Sunday, May 10, 2009
The new new money
It's official: The government in Beijing has announced that the Yuan can now be used in international trade. Their mouthpiece for this occasion was the Industrial and Commercial Bank of China, a private entity, which made the announcement on their behalf. By the end of this year, it is expected that fully 50% of all transactions with Hong Kong will be denominated in the Yuan. In turn, Hong Kong re-exports 90% of its Chinese imports. Importer #1 is the European Union; importer #2 is the United States. Some of these countries may soon find themselves hard-pressed to earn enough Yuan to continue importing Chinese-made products.
This is only the next small step in Beijing's "policy of small steps." Already the Chinese government has ramped down its purchases of US Treasury paper, forcing the Federal Reserve to step in as the buyer of last resort. The IOU, with which the US has inundated the world, is now becoming the I-owe-me - which is not quite as impressive to those who are considering selling products to the US on credit. Instead of the funny paper, the Chinese government has started to buy up gold on the international market. The Yuan has long been in de facto use in Hong Kong, Sigapore, Kuala Lumpur, and other countries in the region, in preference to the US Dollar. In several countries it is already possible to have Yuan-denominated savings and checking accounts; in Hong Kong alone such accounts are set to exceed US$100 billion by the end of this year.
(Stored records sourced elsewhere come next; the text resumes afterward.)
DFT-HSE06 predicts that CsCl-type AlNi (remark: without LO-TO splitting) has a highest optical phonon frequency at Γ of 292 cm⁻¹.

r2SCAN+D3(BJ) predicts that AgCN (space group R3m) (remark: doubtful: it relaxed to a cell whose proportions differ from the given one's by over 8%; without LO-TO splitting) has a highest optical phonon frequency at Γ of 2220 cm⁻¹. Measurements on AgCN (R3m) find a highest zone-centre phonon of 2164 cm⁻¹ (powder, infrared spectroscopy).

PET-MAD-S 1.6 (machine-learned potential) gives rock salt ScN (space group Fm-3m) (under uniaxial strain of +4.5% in the [111] direction, other dimensions fixed) (remark: without LO-TO splitting) a highest optical phonon frequency at Γ of 318 cm⁻¹. Experimentally, ScN (Fm-3m) has a highest zone-centre phonon of 340.7 cm⁻¹ (film, spectroscopic ellipsometry).

PET-OMat-S (machine-learned potential) gives AgCuBa<sub>2</sub> (space group R3m) (remark: without LO-TO splitting) a highest optical phonon frequency at Γ of 138 cm⁻¹.

DFT-HSE06 gives FeFrF<sub>6</sub> (space group R-3) (same cell size and shape as FrOsF<sub>6</sub>) (remark: without LO-TO splitting) a highest optical phonon frequency at Γ of 681 cm⁻¹.

DFT-PBEsol predicts that Ga<sub>3</sub>SbNAs<sub>3</sub> (space group Pmm2) (same cell size and shape as Ga<sub>3</sub>AlNAs<sub>3</sub>) (remark: without LO-TO splitting) has a highest optical phonon frequency at Γ of 447 cm⁻¹.

GFN1-xTB (tight binding) gives Sn<sub>2</sub>Ge<sub>4</sub>SiC (space group Fmm2) (+2.4% uniaxial deformation along [001]) (remark: without LO-TO splitting) a highest optical phonon frequency at Γ of 499 cm⁻¹.

DFT-r2SCAN predicts that NbTaHf<sub>4</sub>C<sub>6</sub> (space group C2/m) (remark: without LO-TO splitting) has a highest optical phonon frequency at Γ of 708 cm⁻¹.

DFT-r2SCAN predicts that Al<sub>2</sub>ZrZn<sub>3</sub>Ir<sub>6</sub> (space group Immm) (ε<sub>biax</sub> = +1.5% in the (100) plane) (remark: without LO-TO splitting) has a highest optical phonon frequency at Γ of 312 cm⁻¹.

DFT-r2SCAN predicts that SrGeF<sub>6</sub> (space group Fm-3m) (ε<sub>biax</sub> = -1.2% in the (111) plane) (remark: without LO-TO splitting) has a highest optical phonon frequency at Γ of 664 cm⁻¹.

DFT-HSE06 predicts that L21 InPd<sub>2</sub>Zr (remark: without LO-TO splitting) has a highest optical phonon frequency at Γ of 167 cm⁻¹.

PET-OMAD-S (machine-learned potential) predicts that Al<sub>5</sub>Cu (space group Pmmm) (remark: without LO-TO splitting) has a highest optical phonon frequency at Γ of 325 cm⁻¹.

DFT-HSE06 predicts that BaPAs (space group P2<sub>1</sub>/m) (remark: without LO-TO splitting) has a highest optical phonon frequency at Γ of 410 cm⁻¹.

DFT-PBEsol gives Mg<sub>2</sub>STe (space group R3m) ([1-100], [0001] shear strain component = +3%) (remark: without LO-TO splitting) a highest optical phonon frequency at Γ of 367 cm⁻¹.

PET-MAD-S 1.6+D3(BJ) (machine-learned potential) gives Sn<sub>3</sub>SeS<sub>5</sub> (space group P3m1) (ε<sub>biax</sub> = -0.75% in the (0001) plane) (remark: without LO-TO splitting) a highest optical phonon frequency at Γ of 371 cm⁻¹.

MACE-MPA-0+D3(BJ) (machine-learned potential) gives Sb<sub>4</sub>SSe<sub>3</sub>Te<sub>2</sub> (space group R3m) (remark: without LO-TO splitting) a highest optical phonon frequency at Γ of 230 cm⁻¹.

The United States and Europe have recently demonstrated their unwillingness to grant other countries a greater say in the IMF and the other organizations that govern international finance. Now Beijing can turn this combination of weakness and recalcitrance to its advantage, by quickly creating a wide coalition of countries that wish to isolate themselves from the financially untrustworthy regions of Europe and America. This is but one of many developments that those who are predicting economic recovery in the US sometime next year have chosen to ignore, but it may turn out to be one of the more important ones.
What do these major shifts in international finance portend for us mere private citizens? The implication is simple: if you think that you still have some money, let's hope that you don't mean that you have something or other denominated in the US Dollar. Or that you just wrote yourself an I-owe-me.